Another aspect that requires closer scrutiny is the gendered nature of the urban population growth. Provisional figures indicate that the decadal increase in the female urban population was 33.73 per cent as compared 30.06 per cent increase in the population of urban males. This is especially significant because the decadal increase in rural population was relatively similar for both males (12.12 per cent) and females (12.25 per cent). Here again the regional patterns point towards a complex picture. It is interesting to note that percentage decadal growth of female urban population in the states of Gujarat (35.78) and Andhra Pradesh (37.63) is higher than the all India decadal growth rate of 33.73 per cent. At the same time the resource rich states of Jharkhand (35.32) and Chhattisgarh (43.69) also have a high percentage of decadal growth in urban female population. This figure does not reveal much in itself, but makes sense when we see the difference between the urban male and female population growth percentages. In Gujarat this difference is just 0.11 per cent but in other states it is higher. In Andhra it is 2.69, in Jharkhand 14.55 and in Chhattisgarh it is 4.33 per cent. Such differentials may indicate that women from these regions are coming to urban areas, not merely because of marriage but also for other reasons that are not generally reflected in census figures. One explanation for this burgeoning growth of female urban may be simply that the number of females born in the urban areas is more than that of the males. But this explanation does not hold much weight as it comes in the wake of a dipping child sex ratio in the urban areas from 906 to 902 per thousand. In contrast to this the increase in the gender sex ratio by residence is an alarming 26 per cent. Such a trend however needs to be corroborated through other data that is yet to be released in this census.
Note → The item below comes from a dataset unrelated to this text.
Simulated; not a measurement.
{"formula": "La2FePd3As4", "space_group": "P-4m2", "property": "plasma frequency and Fermi velocity", "method": {"name": "r²SCAN", "program": "The DFT code and BoltzTraP2 26.3.1", "known_error": "In our tests on 28 metals, its plasma frequencies missed the measured ones by 13% in the median and were mostly too high, most of all in the magnets Fe and FeSn, at 1.7 and 2.6 times the measured."}, "notes": ["BoltzTraP2 interpolated the bands from 2310 irreducible k-points. The sums over the Fermi surface are at 300 K, without spin–orbit coupling. The plasma frequency is Drude's, unscreened. All electrons are taken to have one mean free path λ, which isn't calculated. Correlations that make electrons heavier are left out.", "These are the figures of the magnetic order that is given, and can change much with that order.", "The remaining notes are on the crystal's structure and ground state.", "r²SCAN puts the magnetic metals Cr, Fe and Co too low in energy beside many of their compounds, so one that has been made can seem unstable, most of all where that element is among its competing phases.", "r²SCAN can give a metal moments that are too large, or that the real one lacks, and can choose the wrong order."], "values": {"plasma_frequency_eV": 2.36, "rms_fermi_velocity_1e5_m_per_s": 2.83, "resistivity_times_mean_free_path_1e-16_ohm_m2": 29.8, "lowest_plasma_frequency_eV": 1.6, "highest_plasma_frequency_eV": 2.66, "resistivity_times_mean_free_path_along_best_axis_1e-16_ohm_m2": 25.9, "resistivity_times_mean_free_path_along_worst_axis_1e-16_ohm_m2": 42.9}, "structure": {"cell": {"a": 4.417, "c": 9.976}, "sites": [["La", "2g", 0, 0.5, 0.255], ["Fe", "1a", 0, 0, 0], ["Pd", "1b", 0.5, 0.5, 0], ["Pd", "2g", 0, 0.5, 0.621], ["As", "1c", 0.5, 0.5, 0.5], ["As", "1d", 0, 0, 0.5], ["As", "2g", 0, 0.5, 0.8731]], "relaxed_in": "r²SCAN", "starting_structure": "a calculated one from the Alexandria database"}, "ground_state": {"method": "r²SCAN", "program": "dft", "energy_above_hull_meV_per_atom": 47, "magnetic_order": "antiferromagnetic"}, "notes_on_the_results": {"notes": ["The plasma frequency is 2.66 eV in the ab plane and 1.60 along c, with a root mean square of 2.36. On their own k-mesh, these sums have 0.52 states per eV and atom at the Fermi level.", "The resistivity times λ is 25.9 × 10⁻¹⁶ Ω m² in the ab plane and 42.9 along c, with a harmonic mean of 29.8."]}, "run_times": {"this_property": ["r²SCAN single point with band energies, 18 runs (20 atoms, 243 k-points, spin-polarised): from 64 s (bands at 30 k-points) to 5.1 min (bands at 320 k-points) on 16 vCPUs (AMD EPYC), summing to 64 min.", "BoltzTraP2, band interpolation and Boltzmann transport, 6 runs (20 atoms): from 3 s (14 bands, 30 irreducible k-points) to 52 s (16 bands, 2,310 irreducible k-points) on 4 vCPUs (AMD EPYC), summing to 80 s.", "Together these used 17 vCPU-hours."]}}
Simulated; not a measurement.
{"formula": "HfMoO4", "space_group": "I4_1/amd", "property": "band gap", "method": {"name": "HSE06, without phonons or spin–orbit coupling", "program": "dft", "known_error": "In our one test on a magnet of a 4d or 5d metal HSE06's gap was about 2 eV wider than the measured one, and in 44 magnetic insulators of 3d metals it missed by 0.7 eV on average."}, "notes": ["Those differ slightly, which adds to the error of any difference between the runs, and can by itself fail a check.", "The least direct gap is taken within one spin.", "HSE06's band edges were sought on its k-mesh, at points where the ground state's bands lie at or near their edges, and where its own levels pointed to a narrower gap. So a place that symmetry doesn't fix is usually taken from those bands, and is only rough.", "Excitations within a partly filled d shell can absorb light far below this gap.", "An atomic sphere holds only a third to three quarters of a 4d or 5d ion's spin.", "Coordinates of k are in the reciprocal axes of the conventional cell.", "The remaining notes are on the crystal's structure and ground state.", "The gap in r²SCAN+U may be too narrow, but a U on Mo or W can also open a gap in a crystal that is really a metal.", "r²SCAN+U can choose the wrong magnetic order, or give one to a crystal that really has none."], "caution": "Some of these results are doubtful; see the notes after them.", "structure": {"origin_choice": 2, "cell": {"a": 5.002, "c": 10.005}, "sites": [["Hf", "4a", 0, 0.75, 0.125], ["Mo", "4b", 0, 0.25, 0.375], ["O", "16f", 0.2544, 0, 0]], "relaxed_in": "r²SCAN+U (U = 2.7 eV on Mo)", "starting_structure": "a calculated one from the Alexandria database"}, "values": {"band_gap_eV": 3.13, "gap_type": "between opposite spins", "valence_top_at": "zone-boundary point k = (0.5, 0, 0.5)", "conduction_bottom_at": "Γ", "least_direct_gap_eV": 3.66, "least_direct_gap_at": "near k = (0.4, 0.4, 0)", "band_gap_with_spin_orbit_eV": null, "sizes_of_the_largest_moments_within_atomic_spheres_μB": {"Mo": 1.29}}, "ground_state": {"method": "r²SCAN+U", "program": "dft", "energy_above_hull_meV_per_atom": 50, "band_gap_eV": 3.01, "band_gap_with_spin_orbit_eV": 3.01, "magnetic_order": "ferromagnetic"}, "notes_on_the_results": {"notes": ["The valence top is in the majority spin, and the conduction bottom in the other.", "HSE06 can hold up moments and open a false gap in a compound of a 4d or 5d metal that is really a metal, as many ruthenates and molybdates are.", "HSE06 with spin–orbit coupling isn't set up here for magnets. The change that the coupling makes in r²SCAN+U would leave a gap of 3.13 eV, but what it does to this partly filled shell there needn't hold in HSE06.", "The remaining notes are on the crystal's structure and ground state.", "The gap depends on the magnetic order: on the k-points of the final runs in r²SCAN+U, an order with opposed spins at +1.9 meV per Mo has a gap about 0.4 eV wider than the given order's."]}, "run_times": {"this_property": ["HSE06 single point with band energies (12 atoms, 75 k-points, bands at 8 k-points, spin-polarised): 55 s on 16 vCPUs (AMD EPYC).", "PBEsol+U single point, 2 runs (12 atoms, 16 k-points, spin-polarised): 6 s each on 4 vCPUs (AMD EPYC).", "PBEsol+U search for the lowest filling of the orbitals (12 atoms, 16 k-points, spin-polarised, light settings): 4 s on 4 vCPUs (AMD EPYC).", "HSE06 single point with band energies (12 atoms, 75 k-points, bands at 8 k-points, spin-polarised): 2.6 min on 16 vCPUs (AMD EPYC).", "Together these used 58 vCPU-minutes."]}}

In this context it is possible to surmise that the provisional findings of the census point towards a rural-urban imbalance that can be explained only if it is related to the rural distress and corporate penetration that has signified two decades of neo-liberal reforms. It indicates that more and more people are being forced into flight from rural areas because they are unable to meet their daily needs in the rural areas. This has significantly impacted on the nature of the burgeoning working class that is not only informal in its character, but also a migrant workforce that will now form the bulk of the urban poor. If these implications of the census findings are any pointer, the democratic movement will have to intensify its struggle for the rights of such a mobile labour force and also find new and innovative methods of organising them.